Please repeat the lines below, exactly and only, from the one that holds "cubic PtAl (space" through the one that holds "functional: ωB97X-D3(BJ)".

Records from a data collection
_____

According to r2SCAN meta-GGA, a MgAg2SiSSe3(010) slab [Cm] (d_slab = 4.1 Å) has a calculated electronic band gap of 2.49 eV.

According to rVV10, a 2D form of Ti2ZrMoTe8 [P2/m] (layer count 2) (remark: not the ground state) has a calculated electronic band gap of 0.00 eV.

According to HSE06 hybrid DFT, a Sc2GeSe(10-10) slab [R-3m] (d_slab = 4.4 Å) has a calculated electronic band gap of 0.00 eV.

According to vdW-DF2, an Ag2Cu5(10-11) slab [R-3m] (d_slab = 11.5 Å) has a calculated electronic band gap of 0.00 eV.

monoclinic SnZnCu2Te3Se (Cm, #8) by HSE06 with spin-orbit coupling where it matters, at 300 K → valence-band DOS effective mass m_d* from HSE06 0.37 m0
rhombohedral ordered Ga0.5Al0.5Sb (R3m, #160) by HSE06 with spin-orbit coupling where it matters, at 300 K → valence-band DOS effective mass m_d* from HSE06 0.46 m0
rhombohedral ScAuS2 (R-3m, #166) by HSE06 with spin-orbit coupling where it matters, at 300 K → valence-band DOS effective mass m_d* from HSE06 0.44 m0
tetragonal CuDyOSe (P4/nmm, #129) by HSE06 with spin-orbit coupling where it matters, at 300 K (remark: without spin-orbit coupling) → valence-band DOS effective mass m_d* from HSE06 2.23 m0
tetragonal ZnAg2GeTe4 (I-4, #82) by HSE06 with spin-orbit coupling where it matters, at 300 K → valence-band DOS effective mass m_d* from HSE06 0.32 m0
zinc-blende BeSe (F-43m) by HSE06 with spin-orbit coupling where it matters, at 300 K → valence-band DOS effective mass m_d* from HSE06 0.90 m0
rhombohedral Al4CdAs4Se (R3m, #160) by HSE06 with spin-orbit coupling where it matters, at 300 K → valence-band DOS effective mass m_d* from HSE06 0.63 m0
rhombohedral Th3AsN3 (R-3, #148) by HSE06 with spin-orbit coupling where it matters, at 300 K → valence-band DOS effective mass m_d* from HSE06 6.49 m0
orthorhombic CuLuSrS3 (Cmcm, #63) by HSE06 with spin-orbit coupling where it matters, at 300 K → valence-band DOS effective mass m_d* from HSE06 1.12 m0
cubic Y2Se3 (Ia-3, #206), carriers: holes by HSE06 with spin-orbit coupling where it matters, at 300 K → valence-band DOS effective mass m_d* from HSE06 1.38 m0
AgCu3Al4Se8 (P1) by HSE06 with spin-orbit coupling where it matters, at 300 K → valence-band DOS effective mass m_d* from HSE06 0.79 m0
triclinic SnZnCu2SeS3 (P1, #1) by HSE06 with spin-orbit coupling where it matters, at 300 K → valence-band DOS effective mass m_d* from HSE06 0.95 m0
Cu2HgGeTe3Se (Cm) by HSE06 with spin-orbit coupling where it matters, at 300 K → valence-band DOS effective mass m_d* from HSE06 0.33 m0
tetragonal HgAg2SiTe4 (I-42m, #121) by HSE06 with spin-orbit coupling where it matters, at 300 K → valence-band DOS effective mass m_d* from HSE06 0.36 m0
monoclinic BaAs2P (C2/m, #12), carriers: holes by HSE06 with spin-orbit coupling where it matters, at 300 K → valence-band DOS effective mass m_d* from HSE06 0.54 m0
monoclinic BeP2 (C2/c, #15) by HSE06 with spin-orbit coupling where it matters, at 300 K → valence-band DOS effective mass m_d* from HSE06 0.66 m0
Ga5As3Te3 (Cm), carriers: holes by HSE06 with spin-orbit coupling where it matters, at 300 K → valence-band DOS effective mass m_d* from HSE06 0.35 m0
monoclinic Cu3AsSeS3 (Cm, #8) by HSE06 with spin-orbit coupling where it matters, at 300 K → valence-band DOS effective mass m_d* from HSE06 1.02 m0
BaYCuTe3 (Cmcm) by HSE06 with spin-orbit coupling where it matters, at 300 K → valence-band DOS effective mass m_d* from HSE06 0.36 m0
monoclinic IrSbSe4 (C2/m, #12) by HSE06 with spin-orbit coupling where it matters, at 300 K → valence-band DOS effective mass m_d* from HSE06 0.76 m0
HfSe2S (P21/m) by HSE06 with spin-orbit coupling where it matters, at 300 K → valence-band DOS effective mass m_d* from HSE06 2.90 m0
tetragonal Pt2BaS3 (P41212, #92) by HSE06 with spin-orbit coupling where it matters, at 300 K → valence-band DOS effective mass m_d* from HSE06 1.24 m0
TlBSe3 (Cc) by HSE06 with spin-orbit coupling where it matters, at 300 K → valence-band DOS effective mass m_d* from HSE06 1.25 m0
monoclinic SnCdSbP (Cc, #9) by HSE06 with spin-orbit coupling where it matters, at 300 K → valence-band DOS effective mass m_d* from HSE06 0.24 m0
HgZn4Se5 (R3m) by HSE06 with spin-orbit coupling where it matters, at 300 K → valence-band DOS effective mass m_d* from HSE06 0.81 m0
cubic RhBiS (P213, #198) by HSE06 with spin-orbit coupling where it matters, at 300 K → valence-band DOS effective mass m_d* from HSE06 1.25 m0
tetragonal ordered CdTe0.2S0.8 (I-4, #82), carriers: holes by HSE06 with spin-orbit coupling where it matters, at 300 K → valence-band DOS effective mass m_d* from HSE06 0.95 m0
orthorhombic AlZn2O2N (Cmc21, #36), carriers: holes by HSE06 with spin-orbit coupling where it matters, at 300 K → valence-band DOS effective mass m_d* from HSE06 2.32 m0
tetragonal Hg2CuBSe4 (I-4, #82) by HSE06 with spin-orbit coupling where it matters, at 300 K → valence-band DOS effective mass m_d* from HSE06 0.45 m0
orthorhombic GaAgTeSe (I212121, #24) by HSE06 with spin-orbit coupling where it matters, at 300 K → valence-band DOS effective mass m_d* from HSE06 0.41 m0
BeGeAs2 (I-42d) by HSE06 with spin-orbit coupling where it matters, at 300 K → valence-band DOS effective mass m_d* from HSE06 0.42 m0
triclinic ordered AgIn0.5Ga0.5Se0.5S1.5 (P1, #1) by HSE06 with spin-orbit coupling where it matters, at 300 K → valence-band DOS effective mass m_d* from HSE06 0.98 m0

Simulation summary

Task: estimate the rev-vdW-DF2 result for tetragonal Ca$_2$ClFAt$_2$ [P-4m2, No. 115] (remark: doubtful: the cell and its end members may not have kept one structure).
Answer: energy of mixing from CaFAt and CaClAt in the P4/nmm structure 96.76 meV/atom

Task: estimate the r2SCAN+D3(BJ)-ATM result for tetragonal Ca$_4$ClF$_3$At$_4$ [I-42m, No. 121] (remark: doubtful: the cell and its end members may not have kept one structure).
Answer: energy of mixing from CaFAt and CaClAt in the P4/nmm structure 49.71 meV/atom

Task: estimate the rVV10 result for Ca4Cl3FAt4 [I-42m] (remark: doubtful: the cell and its end members may not have kept one structure).
Answer: energy of mixing from CaFAt and CaClAt in the P4/nmm structure 45.37 meV/atom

Simulation summary

V4CN3 (P3m1), -2.25% uniaxial strain along [11-20], other dimensions held
functional: PBE
density of states within about 0.2 eV of the Fermi level: 0.707 states/eV per atom
energy relative to the unstrained cell: 4.476 meV/atom
uniaxial stress, positive in tension: -5.768 GPa

CoSbO3 (P4mm, no. 99), +0.8% biaxial strain in the (001) plane
functional: rev-vdW-DF2
net moment: 0.00 μB/atom

Nb5MoC3O3 (P3m1, no. 156), on the lattice of Nb5MoC3N3
functional: LAK
density of states within about 0.4 eV of the Fermi level: 0.412 states/eV per atom

Na3LiNb4O12 (C2), -1.5% biaxial strain in the (001) plane
functional: r²SCAN
hole mass (harmonic mean over directions): 4.166 m_e
energy relative to the unstrained cell: 4.918 meV/atom
mean in-plane stress, positive in tension: -3.971 GPa

RbCl (Pm-3m)
functional: GLLB-SC
remark: doubtful
hole mass (harmonic mean over directions): 1.736 m_e

Zn8Se7Te (R3m, no. 160), +0.75% uniaxial strain along [0001]
functional: PET-OMat-S (machine-learned potential)
energy relative to the unstrained cell: 0.399 meV/atom
uniaxial stress, positive in tension: 0.685 GPa

KNaNiF4 (Fmm2, no. 42), at 5 GPa
functional: PET-OMat-S (machine-learned potential)
volume: 13.4 Å³/atom

lithium metathioborate (P3m1, no. 156), -1% uniaxial strain along [0001]
functional: LDA
lowest optical phonon at the zone centre (negative if imaginary): 121.9 cm⁻¹
mean electronic relative permittivity: 6.363
long-wavelength refractive index (mean over directions): 2.522

HfNbC2 (P4/mmm, no. 123)
functional: vdW-DF
bulk modulus: 256 GPa

octalithium plumbate (R-3, no. 148), -1.6% uniaxial strain along [0001]
functional: PBE0@PBE
calculated band gap: 4.88 eV

MgZn5Te6 (Pmm2, no. 25)
functional: PBEsol
transverse speed of sound in a polycrystal: 1.974 km/s
elastic Debye temperature: 214.3 K

Hf2TeSeS2, sheet, +1.5% biaxial strain in its plane
functional: LDA
remark: doubtful
electron affinity: 5.18 eV

LaScSi2O7 (C2, no. 5), at 16 GPa
functional: PBEsol
longest distance from La to its first shell of neighbours: 2.456 Å
change in volume: -12.20 %

TaNbC (P3m1, no. 156), -1.5% biaxial strain in the (0001) plane
functional: LDA
volume: 13.2 Å³/atom

barium hydride (Pnma, no. 62)
functional: PBEsol
volume: 17.8 Å³/atom
measured: volume = 18.54 Å³/atom (diffraction)

La2ScAlO6 (P4/mmm, no. 123)
functional: PBE
volume: 12.3 Å³/atom

BiSbSe3 (R3m, no. 160), at 8 GPa
functional: r²SCAN+D3(BJ)
density of states within about 0.2 eV of the Fermi level: 0.113 states/eV per atom

K2Li4Mn2O5 (P2_1/c, no. 14)
functional: PBE+U
largest spin moment on one atom: 4.430 μB

Na2Li2SSe (R3m, no. 160)
functional: PBE
lowest optical phonon at the zone centre (negative if imaginary): 83.20 cm⁻¹

CuO (P42/mmc), -1.5% biaxial strain in the (001) plane
functional: PBE
density of states within about 0.2 eV of the Fermi level: 0.562 states/eV per atom
mean Fermi velocity: 2.955 10⁵ m/s
energy relative to the unstrained cell: 3.956 meV/atom
mean in-plane stress, positive in tension: -2.852 GPa

KLaTi2O6 (Amm2, no. 38), +3.38% shear strain between [100] and [001]
functional: PBEsol+U
hole mass (harmonic mean over directions): 1.253 m_e

carbon dioxide (P6_222, no. 180), at 9 GPa
functional: LDA
remark: doubtful
hole mass (harmonic mean over directions): 1.524 m_e

IrMn (Pm-3m, no. 221)
functional: MACE-MPA-0 (machine-learned potential)
volume: 14.1 Å³/atom
measured: IrMn (P4/mmm): volume = 13.53 Å³/atom (diffraction)

Sr2ZrTiO6 (Fm-3m), -2% uniaxial strain along [001]
functional: PBE
calculated band gap: 2.37 eV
gas-phase electron-impact dissociative ionization SiHFClBr + e⁻ → F⁺ + SiHClBr + 2e⁻
functional: ωB97M-V//ωB97X-D3(BJ)
remark: not checked against measurements
minimum energy thermochemically required for the reaction at 0 K: 24.02 eV

amorphous In-Ga-Zn oxide (In:Ga:Zn = 5:1:3), O atom (bonded to 4 In; to 3 In without the defect; 2.95 Å from the defect) at interstitial H (charge -1; as a hydroxyl; nearest metals In at 2.4 Å, In at 2.6 Å, In at 2.6 Å, Ga at 2.7 Å and In at 3.0 Å)
functional: LAK on r2SCAN geometries
remark: such values missed their lab check; a learned potential made the glass; the structure isn't a minimum in HSE06; it may ionize in a larger cell; metals trap two of the electrons, and in HSE06 such forms are almost never as stable as charge +1
C_Q (e²qQ/h) of ¹⁷O: 2.92 MHz

Mo(110)/a-Al2O3/Mo(110) MIM structure with 6.2 added oxygen atoms per nm², O atom (bonded to 4 Al at 1.82 to 2.14 Å; 4.4 Å into the amorphous Al2O3 from the electrode's outer plane) in a stack
functional: PBEsol ΔSCF on r2SCAN geometries
remark: atoms' shifts narrowly missed their lab check; one small model of the interface; the stack has a lower, rebuilt form; the shift's zero is unsure by a few tenths of an eV
O 1s binding energy shift relative to the average in amorphous Al2O3 at 3 to 5.5 Å from the metal: 1.15 eV
O 1s BE shift excluding final-state screening, referenced to the mean line of the amorphous Al2O3 region 3 to 5.5 Å from the metal: 1.11 eV
core-hole screening contribution to the O 1s shift with respect to the average line in the amorphous Al2O3 between 3 and 5.5 Å from the metal: 0.04 eV

cubic PtAl (space group P213, cubic), self-supporting film (orientation (110), thickness 0.69 nm), 12 atomic planes, both surfaces ending in Al 0.65 Å above the adjacent Al/Pt plane as cut, [001] transport direction, at 300 K
functional: RPBE on rescaled r2SCAN geometries
remark: not checked against measurements
ballistic conductance per unit width: 5.38 G₀/nm
area-normalized ballistic conductance: 0.597 ×10¹⁵ S/m²
bulk-normalized ballistic conductance per area: 2.57
conductivity ratio σ/σ_bulk assuming equal, constant relaxation times: 1.95

reaction Cu(OH)(g) + e⁻ → Cu(g) + OH⁺(g) + 2e⁻
functional: CCSD(T)//ωB97X-D3(BJ)
remark: not checked against measurements
minimum energy thermochemically required for the reaction at 0 K: 16.17 eV

bare ruthenium(0001), reaction Ru(EtCp)(NC4H4) → Ru(EtCp)* + NC4H4* (Ru(EtCp)(NC4H4) = (ethylcyclopentadienyl)(pyrrolyl)ruthenium) at a full inhibitor layer of bis(dimethylamino)dimethylsilane (bound by SiMe2(NMe2)2 → SiC6H17N2* + ½ H2; 1.9 per nm²), less one molecule per cell,, in-plane cell area 1.57 nm², pressure of the gas 10 Pa
functional: transition-state theory on optB88-vdW//r2SCAN+rVV10
remark: not checked against measurements; an unconfirmed saddle; with estimated vibrations
log10 of the site-normalized net reaction rate in s⁻¹ at 150 °C, with competing channels neglected: -3.8
log10 of the site-normalized net reaction rate in s⁻¹ at 250 °C, with competing channels neglected: -0.6
log10 of the site-normalized net reaction rate in s⁻¹ at 350 °C, with competing channels neglected: 0.6

CHNH2(ads) → CNH2(ads) + H(ads) on RhAl(110) with mixed Al/Rh termination
functional: RPBE//rev-vdW-DF2
activation energy from the adsorbed reactant: 0.76 eV

Al adatom on free-standing DV-graphene with 4 rim C atoms exchanged for O
functional: rev-vdW-DF2 on r2SCAN+rVV10 geometries
remark: not checked against measurements; a trap on the path costs more to leave
permeation barrier across the sheet, referenced to the landing site: 1.13 eV

gas-phase ligand exchange Sc(MeCp)3 + AlH3 → ScH(MeCp)2 + AlH2(MeCp)
functional: ωB97X-D3(BJ)
length of the newly formed Sc–H bond in the first product: 1.83 angstrom
first-product Mayer bond order for the newly created Sc–H bond: 0.97
net atomic charge of Sc in the first product by Hirshfeld partitioning: 0.39 e
r_Al–C (new bond in product 2): 2.22 angstrom
Mayer bond order of the new Al-C bond in the second product: 1.86
Hirshfeld partial charge q(Al) in the second product: 0.39 e

CHCHCHCC dissociation into CHCHCH and C2 on the Ni-terminated (100) surface of δ-Ni2Si (lattice axes b < a < c)
functional: RPBE//rev-vdW-DF2
remark: not checked against measurements
ΔEr (each adsorbed species calculated separately): 0.22 eV

4H-SiC (space group P63mc), Ti on Si's site next to a vacancy of C, on the hexagonal site of C and the quasi-cubic site of Si, net spin 0 μB at charge 0 and 1 μB at charge -1
functional: HISS + one-dimensional multiphonon theory with HSE06 coupling
remark: the spin is unsure; a lower electronic state was found; from an extrapolated curve; such values missed their lab check badly, and real capture can be far faster
direct nonradiative multiphonon electron capture cross section at T = 300 K, initial charge state 0: 7.5e-21 cm²

amorphous oxide with a metal composition of In:Ga:Zn = 2:2:1, In atom (bonded to 6 O at 2.16 to 2.30 Å), quenched, defect-free, sample ID 5
functional: HSE06 on r2SCAN geometries
remark: such values missed their lab check, which had only other elements; a learned potential made the glass
indium-115 quadrupolar coupling C_Q: -140 MHz

the gas-phase dissociative electron attachment e⁻ + AlH2(SMe) → AlH2 + SMe⁻
functional: r2SCAN-D4//ωB97X-D3(BJ)
remark: not checked against measurements
minimum energy thermochemically required for the reaction at 0 K: 2.03 eV

amorphous oxide with a metal composition of In:Ga:Zn = 2:1:3, O atom (bonded to 2 In, 1 Ga and 1 Zn; 3.91 Å from the defect) at an O vacancy holding one H (charge -1; as H on metal; the missing O was bonded to 1 In, 1 Ga and 2 Zn; nearest metals In at 1.9 Å, Ga at 1.9 Å, Zn at 2.4 Å, Zn at 2.4 Å and Zn at 3.4 Å)
functional: r2SCAN meta-GGA
remark: not checked against measurements; a learned potential made the glass; it may ionize in a larger cell; metals trap two of the electrons, and in HSE06 such forms are almost never as stable as charge +1; without the cell's charged background, about 0.2 eV higher per unit of positive charge; with the core hole its sign may differ
initial-state chemical shift of the O 1s binding energy from its mean in the defect-free film: 0.35 eV
change in the atom's initial-state O 1s binding energy on introducing the defect: -0.42 eV

gas-phase reaction Hf(OMe)3(OtBu) → Hf(OMe)2(OtBu) + OMe
functional: a collision-limit estimate on ωB97M-V//PBE0-D3(BJ)
remark: not checked against measurements
maximum possible log10 k∞ at 200 °C, k∞ in s⁻¹: -33.2
maximum possible log10 k∞ at 300 °C, k∞ in s⁻¹: -23.8
maximum possible log10 k∞ at 400 °C, k∞ in s⁻¹: -17.2

reaction Ru(CO)2(NH3)(g) + e⁻ → Ru(CO)2⁻(g) + NH3⁺(g) + e⁻
functional: PBE0-D3(BJ)//ωB97X-D3(BJ)
remark: not checked against measurements
minimum energy thermochemically required for the reaction at 0 K: 10.07 eV

amorphous oxide with a metal composition of In:Ga:Zn = 3:1:1, O atom (bonded to 1 In and 2 Ga; 3.60 Å from the defect) at an O vacancy (charge +2; the missing O was bonded to 3 In and 1 Ga; nearest metals Ga at 2.1 Å, In at 2.5 Å, In at 2.5 Å, In at 2.7 Å and In at 3.3 Å)
functional: r2SCAN meta-GGA
remark: such values missed their lab check; a learned potential made the glass
C_Q (e²qQ/h) of ¹⁷O: 4.89 MHz
quadrupole asymmetry parameter η: 0.62

amorphous Ga-Zn-O with Ga:Zn = 5:1, O atom (bonded to 3 Ga and 1 Zn; 2.59 Å from the defect) at an O vacancy holding one H (charge -1; as H on metal; the missing O was bonded to 3 Ga; nearest metals Ga at 1.5 Å, Ga at 1.7 Å, Ga at 2.1 Å, Ga at 3.2 Å and Ga at 3.4 Å)
functional: LAK on r2SCAN geometries
remark: such values missed their lab check; a learned potential made the glass; metals trap two of the electrons, and in HSE06 such forms are almost never as stable as charge +1
C_Q (e²qQ/h) of ¹⁷O: 1.31 MHz

bare copper(111), reaction NMe3 → C3H8N* + H* (by C-H scission; NMe3 = trimethylamine), in-plane cell area 0.88 nm², pressure of the gas 10 Pa
functional: transition-state theory on rev-vdW-DF2//r2SCAN+rVV10
remark: this method missed its lab check on sticking probabilities
Arrhenius Ea of the reaction from the adsorbed state at 250 °C: 0.96 eV
log10 of the rate constant from the adsorbed state in s⁻¹ at 250 °C: 4.4
log10(k_−1/s⁻¹) for the reverse step at 250 °C: 11.2
log10 of the reaction probability at 250 °C: -5.6

wurtzite GaN with 16.7% Ca and 16.7% Ti on the cation sublattice, (0001) thin film under 0% biaxial strain, one quasirandom Ga32Ca8Ti8N48 supercell
functional: r2SCAN+rVV10
remark: not checked against measurements
lattice constant a: 3.300 angstrom
unit-cell edge c: 5.244 angstrom

tetragonal P42/nmc ZrO2 with Nb substituting 6.25% of the cation sites and N substituting 3.12% of the anion sites, no applied stress, one SQS realization with cell contents Zr30Nb2O62N2
functional: DFT (PBEsol)
remark: not checked against measurements
average high-frequency dielectric constant ε∞: 5.78

gas-phase reaction IrHF2 → IrF + HF
functional: transition-state theory on ωB97M(2)//PBE0-D3(BJ)
remark: not checked against measurements; the saddle lies below the separated products; spin-orbit coupling is treated only roughly
decadic logarithm of k∞ in s⁻¹ at a temperature of 200 °C: -7.0
decadic logarithm of k∞ in s⁻¹ at a temperature of 300 °C: -3.0
decadic logarithm of k∞ in s⁻¹ at a temperature of 400 °C: -0.1

orthorhombic Hf0.5Zr0.5O2(100) on amorphous SiO2, O atom (bonded to 2 Hf at 2.11 to 2.27 Å and 2 Zr at 2.15 to 2.22 Å; 2.5 Å from the defect's centre; 5.0 Å into the orthorhombic Hf0.5Zr0.5O2 from the interface) at an O vacancy (charge 0; 5.7 Å into the orthorhombic Hf0.5Zr0.5O2 from the interface) in a stack
functional: r2SCAN ΔSCF on HSE06 geometries
remark: atoms' shifts narrowly missed their lab check; one small model of the interface; the alloy is an ordered stand-in
core-level O 1s binding-energy shift (relative to the mean line inside the orthorhombic Hf0.5Zr0.5O2 without the defect): 0.12 eV

amorphous Al2O3 on amorphous InGa3Zn2O8, Zn atom (bonded to 3 O at 1.87 to 1.98 Å; 3.3 Å into the amorphous InGa3Zn2O8 from the interface) in a stack
functional: PBEsol ΔSCF on HSE06 geometries
remark: atoms' shifts narrowly missed their lab check; one small model of the interface
Zn 2p binding energy shift relative to the average inside the amorphous InGa3Zn2O8: 0.00 eV
Zn 2p binding-energy shift in the initial-state approximation, referenced to the mean line inside the amorphous InGa3Zn2O8 layer: 0.20 eV
Zn 2p binding-energy shift due to final-state effects (reference: average line inside the amorphous InGa3Zn2O8 film): -0.20 eV

TiN(111), with a full layer of O in the places of the next N, after adsorbing 19.4 F per nm², 0.93 nm^2 surface supercell
functional: rev-vdW-DF2//r2SCAN+rVV10
remark: a rebuilt layer, which a real surface needn't reach
WF: 7.37 eV
work function change upon surface modification: 1.56 eV

reaction NiCp(NO)* → Ni(Cp)* + NO* on Ni/Si-terminated NiSi(010) (axes b < a < c)
functional: optB88-vdW//rev-vdW-DF2
remark: this method puts whole depositions too far uphill
ΔEr (each adsorbed species calculated separately): -0.61 eV

the reaction CCO* → C2* + O* on Ir(211)
functional: optB88-vdW//rev-vdW-DF2
remark: not checked against measurements
ΔEr (each adsorbed species calculated separately): -0.33 eV

O_Ru defect 2.2 Å beneath the CsCl-type RuSi(110) surface with mixed Ru/Si termination, O moves off-site on relaxation
functional: RPBE on rescaled rev-vdW-DF2 geometries
remark: the same calculation in rev-vdW-DF2 missed its lab check on pure metals; metastable, as the impurity lies over 1 eV lower away from the site
incorporation energy of O in place of Ru (vs. gaseous H2O less H2 for O, crystalline Ru for the removed atom): 3.69 eV
energy change on moving the impurity to this site from an equivalent site 4.2 Å below the surface: -0.35 eV

BCl3 on β-Si3N4(0001) with surface coverages of 6.0 OH/nm² and 6.0 NH/nm², intact molecule, surface coverage 0.67 nm^-2
functional: ωB97M-V//r2SCAN+rVV10
remark: not checked against measurements; the surface is metastable, as it has a lower form; a bond of the surface opens
electronic adsorption energy ΔE_ads, exothermic negative: -1.19 eV

anti-aligned HfSe2 bilayer in the AbC AcB registry, under +4% biaxial strain, stacking listed bottom to top, anions in uppercase
functional: HSE06-D3(BJ) on r2SCAN+rVV10 geometries
remark: not checked against measurements
out-of-plane potential difference (top minus bottom, in vacuum): 24.1 mV

rhombohedral ZnInGaO4 (space group R3m, rhombohedral), substitutional Na impurity at the In site, ordered structure, charge state -2, phonon-carrier scattering neglected, defect concentration 1×10²⁰ cm⁻³, directionally averaged
functional: HSE06 (partly with r2SCAN force constants) + T-matrix and Boltzmann transport
remark: the same calculation in r2SCAN missed its lab check on dopants that give free carriers; the defect's scattering is probably a little low; the change in the bonds probably reaches beyond the atoms calculated; the real, disordered material conducts heat much less well
lattice thermal conductivity κL at 200 K: 34.8 W m-1 K-1
lattice thermal conductivity κL at 400 K: 15.7 W m-1 K-1
lattice thermal conductivity κL at 600 K: 10.2 W m-1 K-1

CFCl2Br → CFCl2 + Br (gas phase)
functional: B2GP-PLYP-D3(BJ)//ωB97X-D3(BJ)
remark: not checked against measurements
dissociation energy at 0 K: 2.44 eV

_____

Exercise result:
cubic PtAl (space group P213, cubic), self-supporting film (orientation (110), thickness 0.69 nm), 12 atomic planes, both surfaces ending in Al 0.65 Å above the adjacent Al/Pt plane as cut, [001] transport direction, at 300 K
functional: RPBE on rescaled r2SCAN geometries
remark: not checked against measurements
ballistic conductance per unit width: 5.38 G₀/nm
area-normalized ballistic conductance: 0.597 ×10¹⁵ S/m²
bulk-normalized ballistic conductance per area: 2.57
conductivity ratio σ/σ_bulk assuming equal, constant relaxation times: 1.95

reaction Cu(OH)(g) + e⁻ → Cu(g) + OH⁺(g) + 2e⁻
functional: CCSD(T)//ωB97X-D3(BJ)
remark: not checked against measurements
minimum energy thermochemically required for the reaction at 0 K: 16.17 eV

bare ruthenium(0001), reaction Ru(EtCp)(NC4H4) → Ru(EtCp)* + NC4H4* (Ru(EtCp)(NC4H4) = (ethylcyclopentadienyl)(pyrrolyl)ruthenium) at a full inhibitor layer of bis(dimethylamino)dimethylsilane (bound by SiMe2(NMe2)2 → SiC6H17N2* + ½ H2; 1.9 per nm²), less one molecule per cell,, in-plane cell area 1.57 nm², pressure of the gas 10 Pa
functional: transition-state theory on optB88-vdW//r2SCAN+rVV10
remark: not checked against measurements; an unconfirmed saddle; with estimated vibrations
log10 of the site-normalized net reaction rate in s⁻¹ at 150 °C, with competing channels neglected: -3.8
log10 of the site-normalized net reaction rate in s⁻¹ at 250 °C, with competing channels neglected: -0.6
log10 of the site-normalized net reaction rate in s⁻¹ at 350 °C, with competing channels neglected: 0.6

CHNH2(ads) → CNH2(ads) + H(ads) on RhAl(110) with mixed Al/Rh termination
functional: RPBE//rev-vdW-DF2
activation energy from the adsorbed reactant: 0.76 eV

Al adatom on free-standing DV-graphene with 4 rim C atoms exchanged for O
functional: rev-vdW-DF2 on r2SCAN+rVV10 geometries
remark: not checked against measurements; a trap on the path costs more to leave
permeation barrier across the sheet, referenced to the landing site: 1.13 eV

gas-phase ligand exchange Sc(MeCp)3 + AlH3 → ScH(MeCp)2 + AlH2(MeCp)
functional: ωB97X-D3(BJ)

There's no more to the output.